Localizability of Wireless Sensor Networks: Beyond Wheel Extension

TL;DR

This paper introduces a distributed algorithm that efficiently identifies a broad class of localizable wireless sensor networks using only connectivity data, extending beyond existing wheel extension methods.

Contribution

It presents a novel distributed technique capable of recognizing a larger class of localizable networks without requiring distance measurements.

Findings

The algorithm successfully identifies localizable networks using only connectivity.

It extends the class of networks detectable beyond wheel extensions.
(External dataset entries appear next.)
Calculated properties

We ran DFT (PBEsol) on a lone chlorine adatom on monolayer WSe<sub>2</sub> (remark: the same calculation in r2SCAN+rVV10 missed its lab check on barriers) and found that its E<sub>a</sub> for hopping along the fast-diffusion direction is 0.050 eV.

Calculated properties

Q: What does optB88-vdW give for C2H4N4 (space group P2_1/c) (under 1 GPa pressure)?
A: The reciprocal of the direction-averaged inverse hole effective mass is 5.644 m_e.

Q: What does r2SCAN give for RbSeO2F (space group P2_1/m) (remark: doubtful)?
A: The reciprocal of the direction-averaged inverse hole effective mass is 3.954 m_e.

Task: estimate the SOGGA result for PbSnMgSe3 (space group P2_1/m).
Answer: reciprocal of the direction-averaged inverse hole effective mass 0.183 m_e

Task: estimate the WC result for Al4Ti3O12 (space group R-3).
Answer: reciprocal of the direction-averaged inverse hole effective mass 1.090 m_e

Task: estimate the LDA result for CsScSSe (space group R3m).
Answer: reciprocal of the direction-averaged inverse hole effective mass 0.411 m_e, isotropic shear modulus μ (Hill approximation) 31.72 GPa, Hill-averaged Young's modulus 79.44 GPa, elastic stiffness coefficient c11 91.73 GPa and elastic stiffness coefficient c12 27.61 GPa

Q: What does mTASK give for CdHgS2 (space group Pna2_1) (under biaxial strain of -1.5% in the (001) plane)?
A: The reciprocal of the direction-averaged inverse hole effective mass is 0.389 m_e.

Q: What does r2SCAN+D3(BJ) give for C4H7BrINS2 (space group Cc) ([100] axis strained by -4.5%, remaining dimensions unchanged)?
A: The reciprocal of the direction-averaged inverse hole effective mass is 1.901 m_e.

Q: What does rev-vdW-DF2 give for Ga7AlTe2Se6 (space group P3m1) (uniaxial strain ∥ [1-100]: +1%)?
A: The reciprocal of the direction-averaged inverse hole effective mass is 0.165 m_e, the strain energy is 0.524 meV per atom and the tension-positive uniaxial stress is 0.758 GPa.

* ScAu/c-BN (001) Schottky contact: DFT (r2SCAN) interface energy 2.05 J/m²
* MoSi2/Si (100) Schottky contact, with Se segregation: DFT (r2SCAN) interface energy 1.59 J/m²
Formula	Symmetry	Method	Permittivity at 633 nm (ε1)	Permittivity at 633 nm (ε2)
1H-AlCaSi	-	DFT-r2SCAN	6.5	7.5
Zn3La2Si6	Cmcm	DFT-r2SCAN	14	26
LaNiCu2Zn	Imm2	DFT-r2SCAN	-6.7	18
Ag2YSr	Amm2	DFT-r2SCAN	-7.8	9.1
CdHg3Te4	P-43m	r2SCAN+rVV10	15	11
Ni2RhSn4	R-3m	DFT-r2SCAN	2.6	18
SnPdSb	P21/c	DFT-r2SCAN	0.70	32
AuMn	P4/mmm	DFT-r2SCAN	-1.2	12
RuHoB2	Pnma	DFT-r2SCAN	8.4	23
Pd5HfMg4	P4/mmm	DFT-r2SCAN	-8.7	9.2
PdLaGeP	P4/nmm	DFT-r2SCAN	11	7.4
Al4Ta2Sc	I4/mmm	DFT-r2SCAN	5.6	18
Sn3Ir4ScSr2	P-4m2	DFT-r2SCAN	0.68	15
Al2Pt4ZrHf	P-6m2	DFT-r2SCAN	7.5	12
Rh2NiGe	Fmmm	DFT-r2SCAN	-1.0	30
SnAg2BaSb2	P-3m1	r2SCAN+rVV10	2.9	30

DFT results

compound & space group & case & measured & method & calculated E_g [eV] \\
\hline
diaspore (HAlO₂) & Pnma & - & - & WC & 5.9 \\
monoclinic Mo₂S₃Se & C2/m & free-standing 2D crystal, 2 layers & Mo2S3Se (alloy, P63/mmc): optical gap 1.79 eV (1 layer, photoluminescence) & PBE0@PBE & 2.4 \\
monoclinic hafnium titanate & P2/c & - & HfTiO4 (orthorhombic, Pbcn): optical gap 3.42 eV (film, annealed, indirect allowed transition, XPS Hf:Ti 0.38:0.62, optical absorption) & HSE06 hybrid DFT & 4.5 \\
monoclinic KLiIBr & Cm & - & - & rev-vdW-DF2 & 3.6 \\
BC8 silicon & - & - & band gap 0.03 eV (far-infrared transmission) & TPSS & 0.0 \\
orthorhombic Nb₄SiGe₂Sn₃ & Imm2 & - & - & DFT (PBEsol) & 0.0 \\
rhombohedral SrCaSTe(11-20) surface & R3m & 11.0 Å film & - & DFT (PBE) & 1.7 \\
TiZrO4 & I-4m2 & - & TiZrO4 (alloy, Pbcn): band gap 3.65 eV (diffuse reflectance at room temperature) & PBE0 & 4.5 \\
Pt2CdSn & P-6m2 & (11-20) surface, 6.2 Å film & - & DFT-LDA & 0.0 \\
In4NP2As & R3m & (11-20) surface, 6.1 Å film & - & DFT (PBE) & 0.5 \\
trigonal In₂SeS & P3m1 & free-standing 2D crystal, 3 layers & - & PBE+D3 & 1.0 \\
Mo2WSeS5 & - & sheet & - & HSE06 hybrid DFT & 2.2 \\
tetragonal hafnia(1 0 0) surface & P4₂/nmc & 10.7 Å film & bulk HfO2 (monoclinic, P21/c): band gap 5.7 eV & DFT (PBEsol) & 3.8 \\
Ga2AlPAs2 & Imm2 & - & - & DFT (PBE) & 1.4 \\
InAlPSb & R3m & (11-20) surface, 4.2 Å film & - & RPBE & 1.8 \\
wurtzite aluminum antimonide(11-20) surface & P6₃mc & 4.4 Å film & bulk AlSb (F-43m): band gap 1.6 eV (300 K) & HSE06@PBE & 2.1 \\
rhombohedral In₂PSb(11-20) surface & R3m & 4.4 Å film & - & DFT (PBEsol) & 1.5 \\
zinc-blende silicon carbide(1 1 0) surface & - & 10.9 Å film, hydrogen-capped & bulk SiC (β (cubic, 3C), F-43m): band gap 2.3 eV & HSE06@PBE & 2.8 \\
tetragonal Th₂Ag(1 0 1) surface & I4/mcm & 11.3 Å film & bulk Th2Ag (I4/mcm): band gap 0 eV (a metal, no gap) & r2SCAN+SOC & 0.0 \\
perovskite cesium cadmium fluoride & - & - & - & HSE06@PBE & 5.3 \\
rhombohedral GaAlO₃(10-11) surface & R-3 & 12.1 Å film & GaAlO3 (alloy, R-3c): band gap 6.45 eV (film, XPS energy-loss onset) & HSE06@PBE & 4.5 \\
orthorhombic zinc germanium nitride(1 0 0) surface & - & 8.2 Å film & bulk ZnGeN2 (orthorhombic, Pna21): band gap 3.3 eV (direct) & rSCAN & 1.5 \\
orthorhombic TiTaAl₄(0 1 0) surface & Amm2 & 3.9 Å film & - & r2SCAN meta-GGA & 0.0 \\
rhombohedral boron subphosphide & R-3m & - & band gap 3.3 eV (300 K, indirect) & HSE06@PBE & 3.2 \\
ZnO & - & (110) film, about 10 Å thick, with Mg for the outermost Zn & - & DFT (PBE) & 1.4 \\
rhombohedral In₂PAs(11-20) surface & R3m & 8.6 Å film & - & HSE06 hybrid DFT & 1.6 \\
β-gallium(III) oxide(1 0 0) surface & C2/m & 11.9 Å film & bulk Ga2O3 (β, C2/m): optical gap 4.7 eV (single crystal, (100) face, UV transmission) & PBE0@PBE & 4.7 \\
orthorhombic V₂WMoS₈ & Pmm2 & - & - & vdW-DF-cx & 0.0 \\
rhombohedral Al₄P₃As & R3m & - & - & DFT (PBEsol) & 1.2 \\
trigonal potassium hexafluoroplatinate(IV) & P-3m1 & - & - & HSE06@PBE & 4.7 \\
silver subfluoride (Ag₂F) & - & (11-20)-oriented surface, 4.6 Å film & bulk Ag2F (P-3m1): band gap 0 eV (a metal, no gap) & r2SCAN+SOC & 0.0 \\
rhombohedral VNiF(11-20) surface & R3m & 6.6 Å film & - & DFT-LDA & 0.0 \\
Simulation summary

r²SCAN gives rhombohedral Sr$_8$O$_7$(O$_2$) (space group R$\bar{3}$m, #166) a density of 4.84 g/cm³, an energy above competing phases of 71 meV/atom and a cohesive energy of 5.10 eV/atom.
r2SCAN+rVV10 predicts that tetragonal RbBa$_3$Hf$_3$O$_8$F$_3$ (space group P4/nmm, #129) has a density of 7.40 g/cm³, an energy above competing phases of 16 meV/atom and a cohesive energy of 6.68 eV/atom.
r²SCAN gives cubic Ag$_3$TaO$_4$ (space group I$\bar{4}$3m, #217) a density of 8.79 g/cm³, an energy above competing phases of 81 meV/atom and a cohesive energy of 4.86 eV/atom.
r2SCAN+rVV10 predicts that trigonal RbLaSi$_2$Te$_2$O$_{12}$ (space group P$\bar{3}$, #147) has a density of 4.94 g/cm³, an energy above competing phases of 45 meV/atom and a cohesive energy of 5.25 eV/atom.
r²SCAN gives cubic LiMnPtSn (space group F$\bar{4}$3m, #216) a density of 9.77 g/cm³, an energy above competing phases of -39 meV/atom, a cohesive energy of 4.04 eV/atom and a states at Fermi level of 0.24 per eV per atom.
r²SCAN gives orthorhombic Pb$_4$Mg$_2$Nb$_3$SbO$_{20}$ (space group Amm2, #38) a density of 7.05 g/cm³, an energy above competing phases of 77 meV/atom and a cohesive energy of 5.03 eV/atom.
r2SCAN+rVV10 predicts that rhombohedral K$_4$ZnAs$_2$ (space group R$\bar{3}$m, #166) has a density of 2.48 g/cm³, an energy above competing phases of -49 meV/atom and a cohesive energy of 2.22 eV/atom.
PBEsol predicts that tetragonal Zr$_3$Os$_2$Cd$_2$ (space group I4/mmm, #139) has a density of 11.08 g/cm³, an energy above competing phases of 25 meV/atom and a states at Fermi level of 0.58 per eV per atom.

The method operates efficiently in distributed environments.

Abstract

A network is called localizable if the positions of all the nodes of the network can be computed uniquely. If a network is localizable and embedded in plane with generic configuration, the positions of the nodes may be computed uniquely in finite time. Therefore, identifying localizable networks is an important function. If the complete information about the network is available at a single place, localizability can be tested in polynomial time. In a distributed environment, networks with trilateration orderings (popular in real applications) and wheel extensions (a specific class of localizable networks) embedded in plane can be identified by existing techniques. We propose a distributed technique which efficiently identifies a larger class of localizable networks. This class covers both trilateration and wheel extensions. In reality, exact distance is almost impossible or costly. The proposed algorithm based only on connectivity information. It requires no distance information.